Is the 'Mandela effect' real?
Fact Box
- The Mandela effect is a phenomenon where a group of people misremember facts, events, or other details consistently.
- In 2009, Fiona Broome created the term 'Mandela effect’ after she learned that she and many others believed that Nelson Mandela had died in the 1980s even though he didn’t pass until 2013.
- Nelson Mandela was inaugurated as South Africa’s first democratically elected President in 1994.
- The term misinformation and false news grew in popularity during the 2016 US election. In a Statista study, a third of respondents reported seeing misleading information in early 2023.
Andrew (No)
The so-called Mandela Effect shows how, as social creatures, humans are quick to take cues from one another, leading to the impression that a larger phenomenon is happening. The Mandela Effect is simply people with little information about a topic being quick to agree with someone else. The so-called Mandela Effect can easily be explained by blurry memories, inaccurate information, and a willingness to share in common everyday experiences. It can also be explained by simple extrapolation, also known as schema theory, where our brains naturally fill in missing information.

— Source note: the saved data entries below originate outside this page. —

## WZrNb in Imma, in the NbVW lattice
vdW-DF2 results
near-Fermi-level density of states (DOS, window half-width ≈ 0.2 eV): 0.837 states/eV per atom

## Nb2Ta2AsN3 in Pmm2
HSEsol results
calculated minimum direct band gap: 0.769 eV

## Sc2YAlN4 in P4mm
HSE06 results
remark: doubtful: two programs disagree under PBEsol; without LO-TO splitting
highest optical phonon frequency at Γ: 795 cm-1

## Hg6S3Se2Te in P3m1
PBEsol results
lowest optical-branch frequency at the BZ center (negative for an imaginary mode): 13.83 cm-1

## InAuSTe in Cc
r2SCAN results
harmonic mean of the directional hole effective masses: 0.946 m0

## Ga2InAg3Te6 in C2
AM05 results
remark: doubtful: it includes the strain energy of another functional's geometry
mixing energy relative to AgGaTe2 and AgInTe2 in the P-4m2 structure: -0.889 meV atom⁻¹

## SrCsCO3F in P-6m2
vdW-DF2 results
lowest optical-branch frequency at the BZ center (negative for an imaginary mode): 90.89 cm-1

## ScZrV2Sb2 in I4mm
rev-vdW-DF2 results
formation energy per atom: -0.49 eV/atom

## Zr2SSeTe2 in P3m1
SOGGA11 results
near-Fermi-level density of states (DOS, window half-width ≈ 0.2 eV): 0.176 states/eV per atom

## LaZnAuAg in R3m
HSE03 results
V/N: 22.7 Å3/atom

## YSi in P21/m
PBEsol results
V/N: 21.1 Å3/atom

## PdMoHf2 in P4/mmm
LDA results
V/N: 17.1 Å3/atom

## TiLuGe in P4/nmm
LDA results
near-Fermi-level density of states (DOS, window half-width ≈ 0.2 eV): 0.884 states/eV per atom

## CuPdHf in P4/nmm
PBEsol results
resistivity ρ at 300 K: 13.1 μΩ-cm

## ordered Ga0.25Al0.75N in P-43m
GW (G0W0@r2SCAN) results
calculated bandgap energy: 4.92 eV
experiment: Ga0.25Al0.75N (alloy, wurtzite, P63mc): band gap 5.25 eV (film, 300 K, deep-UV photoluminescence)

## MoCa2O5 in C2, at a pressure of 6 GPa
r2SCAN results
V/N: 14.0 Å3/atom

## Ru2YGeAs in I4mm
LDA results
remark: doubtful: it includes the strain energy of another functional's geometry
formation energy per atom: -0.72 eV/atom

## InYAgNaI6 in R3, (0001)-plane biaxial strain: +1%
PBEsol results
V/N: 38.2 Å3/atom

## Ni2BaGe2O7 in I4/mmm
PBEsol results
remark: not the ground state; without LO-TO splitting
highest optical phonon frequency at Γ: 633 cm-1

## TaYO4 in I41/amd
LAK results
remark: doubtful: it includes the strain energy of another functional's geometry
formation energy per atom: -3.55 eV/atom
experiment: TaYO4 (M' monoclinic, P2/c): formation enthalpy -2067 kJ/mol (powder, 298 K, oxide melt solution calorimetry with literature oxide enthalpies)

## NaRhSe2 in P-3m1
PBEsol results
remark: doubtful
one-third of the trace of the high-frequency dielectric tensor: 15.15
mean phonon thermal conductivity κph at a temperature of 300 K: 7.756 W/mK
lattice thermal conductivity perpendicular to the c axis at room temperature: 10.65 W/mK
κL along the c axis at room temperature: 1.966 W/mK
isotropic average of the lattice thermal conductivity tensor at room temperature in the absence of isotopic disorder: 7.922 W/mK
direction-averaged n(0): 3.892

## Ti2Hf in P6/mmm
rev-vdW-DF2 results
lowest optical-branch frequency at the BZ center (negative for an imaginary mode): 131.3 cm-1

## Pd5SbGe in P4/mmm
MACE-MPA-0 (machine-learned potential) results
remark: without LO-TO splitting
highest optical phonon frequency at Γ: 224 cm-1

## LiYO2 in R-3m
WC results
calculated bandgap energy: 3.36 eV

## CdGa2O4 in P-42m
PET-OMAD-S (machine-learned potential) results
VRH shear modulus G: 22.35 GPa
Hill Young's modulus EH: 62.17 GPa
C11: 107.9 GPa
C12: 103.8 GPa
C13: 68.31 GPa
C33: 159.9 GPa

## Pt7Ir in Fm-3m
r2SCAN+SOC results
calculated bandgap energy: 0.00 eV

## Zn2HgCa3Te6 in P3m1
LDA results
V/N: 34.7 Å3/atom

## MgHfIrZn in F-43m
rVV10 results
near-Fermi-level density of states (DOS, window half-width ≈ 0.2 eV): 0.564 states/eV per atom
Fermi-surface average of vF: 4.905 10⁵ m/s

## 2H-MoTe2 in P63/mmc, +2% [11-20] uniaxial strain
RS-DDH results
calculated bandgap energy: 1.00 eV
experiment: unstrained MoTe2 (2H, P63/mmc): band gap 1.0 eV

## Rb4OSe in P4/mmm
PBEsol results
calculated minimum direct band gap: 1.246 eV

## SnPt2MgSr in I-4m2
PET-MAD-S 1.6 (machine-learned potential) results
VRH shear modulus G: 29.80 GPa
Hill Young's modulus EH: 79.81 GPa
C11: 114.4 GPa
C12: 54.48 GPa
C13: 71.74 GPa
C33: 126.8 GPa

## NiBaSi2 in R3m
WC results
V/N: 20.4 Å3/atom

Fiona Broome is a thoughtful public thinker and talented writer, not a psychiatrist, neuroscientist, or sociologist. Her writing on many topics, such as ghosts, supernatural phenomena, and haunted places, is provocative and fun, but not serious science. Further, while there is a ton of peer-reviewed research on memory and sociological phenomena, there is next to nothing approaching that sort of rigor on the Mandela Effect. Believers often point to quantum fields or slips in timelines, while fun theories are simply not provable.
Oddly, the Mandela effect seems to center mainly around pop culture phenomena. This is highly suspicious and perhaps related to our current “meme culture,” where a single image circulates widely and can significantly impact the precipitation of an event. This is only becoming more of a problem as AI-driven deepfakes and other digital trickery increase. When we take in information of dubious quality and then experience memory distortions with time, it’s easy to see how many people could jump to similar incorrect conclusions about actual events.
Elisa (Yes)
Is it Sketchers or Skechers? The Mandela Effect is undeniably real, but the question is, what causes it? CERN somewhat suspiciously claims it has nothing to do with it, but that does not rule out all other scientific possibilities. The Mandela Effect is not just mass hypnosis—it is possibly a sign of something mysterious occurring with space and time.
While it is often explained away as false memories, this dismisses the theory that time itself may even be an illusion. If we cannot even accurately and fully understand time, then there may be mysteries associated with time, such as this effect.
Moreover, parallel universes could potentially be responsible for this effect. Scientists say parallel universes are possible, and we might live in a multiverse. According to Paul Wagner, ‘The tried and true spacetime continuum that appears to be the backbone of our collective, three-dimensional, physical reality might have a ripple in it. It also may have produced a sister, parallel universe, which has birthed different scenarios, events, identities, constructs, and relationships.’
‘False memories’ may even be a cover-up for the possibility of a time travel experiment. Indeed, if this were true, mass chaos would ensue if the public found out. Perhaps that seems far-fetched, but the government has many classified experiments that have never been revealed to the public.
Anecdotal evidence is sometimes the best evidence and should be considered when determining truth. From contrasting memories about Nelson Mandela’s death to people remembering King Henry VIII eating a turkey leg, the anecdotal examples are endless. Is it Jif or Jiffy peanut butter? Berenstein or Berenstain bears? These are not just false memories—something mysterious is happening with space and time itself.